Israeli tech to find distant star explosions releasing gamma-ray bursts

Called GALI and made by researchers from the Technion-Israel Institute of Technology, the experiment is one of 35 that are part of Israel's Rakia mission.

 Artistic rendition of two short gamma-ray bursts in a collapsing star. (photo credit: Wikimedia Commons)
Artistic rendition of two short gamma-ray bursts in a collapsing star.
(photo credit: Wikimedia Commons)

A new Israeli experiment is set to head to space for a new kind of gamma-ray detection that can help identify radiation from high-energy explosions in far-away galaxies.

The experiment, called the Gamma-ray Burst Localizing Instrument (GALI) and developed by Profs. Ehud Behar and Shlomit Tarem of Technion-Israel Institute of Technology, is one of the 35 experiments being taken by Israeli astronaut Eitan Stibbe to the International Space Station (ISS) for the Rakia mission.

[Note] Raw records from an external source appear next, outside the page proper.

rhombohedral Mg2Ta2Ir3 [R-3m], Pt incorporated on the Ir sublattice (Pt_Ir) (11-fold site), sublattice concentration 1/12 by HISS => density of states within about 0.4 eV of the Fermi level 0.239 states/eV per atom
Ni3Sb [Pm-3m] by LDA => density of states within about 0.4 eV of the Fermi level 0.780 states/eV per atom
orthorhombic Sr2AgCu3As4 [C222] by r2SCAN+D3(BJ) => density of states within about 0.4 eV of the Fermi level 0.319 states/eV per atom
TaW3SSe7 [P3m1] by rev-vdW-DF2 => density of states within about 0.4 eV of the Fermi level 0.212 states/eV per atom
hexagonal YScPt4Al2 [P-6m2], Sn incorporated on the Al sublattice (Sn_Al), sublattice concentration 1/8 by PBEsol => density of states within about 0.4 eV of the Fermi level 0.499 states/eV per atom
tetragonal Ca3PdAg2 [P4/mmm], neutral Ag-site vacancy (V_Ag), 24 atoms/cell by PBEsol => density of states within about 0.4 eV of the Fermi level 0.565 states/eV per atom
monoclinic Sr2PtI [P21/m] by r2SCAN => density of states within about 0.4 eV of the Fermi level 0.396 states/eV per atom
ZrVN2 [P4/mmm] by AM05 => density of states within about 0.4 eV of the Fermi level 0.756 states/eV per atom, spin polarisation near the Fermi level 38.52 %, largest spin moment on one atom 0.953 μB
monoclinic TaW3S4Se4 [Cm] by SCAN+rVV10 => density of states within about 0.4 eV of the Fermi level 0.256 states/eV per atom
monoclinic Au6Ag2Zn3 [C2/m] by r2SCAN+D4+SOC => density of states within about 0.4 eV of the Fermi level 0.250 states/eV per atom
hexagonal Nb2CN [P-6m2], O incorporated on the N sublattice (O_N) (site 2 of 2), sublattice concentration 1/12 by r2SCAN+D3(BJ)-ATM => density of states within about 0.4 eV of the Fermi level 0.421 states/eV per atom
trigonal Sc6PtBi2 [P31m], neutral Pt antisite on the Bi site (Pt_Bi), 27 atoms/cell by r2SCAN => density of states within about 0.4 eV of the Fermi level 1.041 states/eV per atom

What is gamma-ray radiation? Where does it come from?

Also known as γ-rays, gamma-ray radiation can originate from a number of sources, such as radioactive decay, lightning strikes or artificial fission reactions.

But gamma radiation differs from other kinds of radiation.

 Artist’s impression of the quasar 3C 279. (credit: Wikimedia Commons) Artist’s impression of the quasar 3C 279. (credit: Wikimedia Commons)

Of the many types of waves that exist, there are a few kinds of radiation, these include ultraviolet (UV) and X-rays, both of which are visible on the electromagnetic spectrum. 

Every type of wave has a wavelength, but of those, gamma rays tend to have the shortest, while also having the highest amount of photon energy.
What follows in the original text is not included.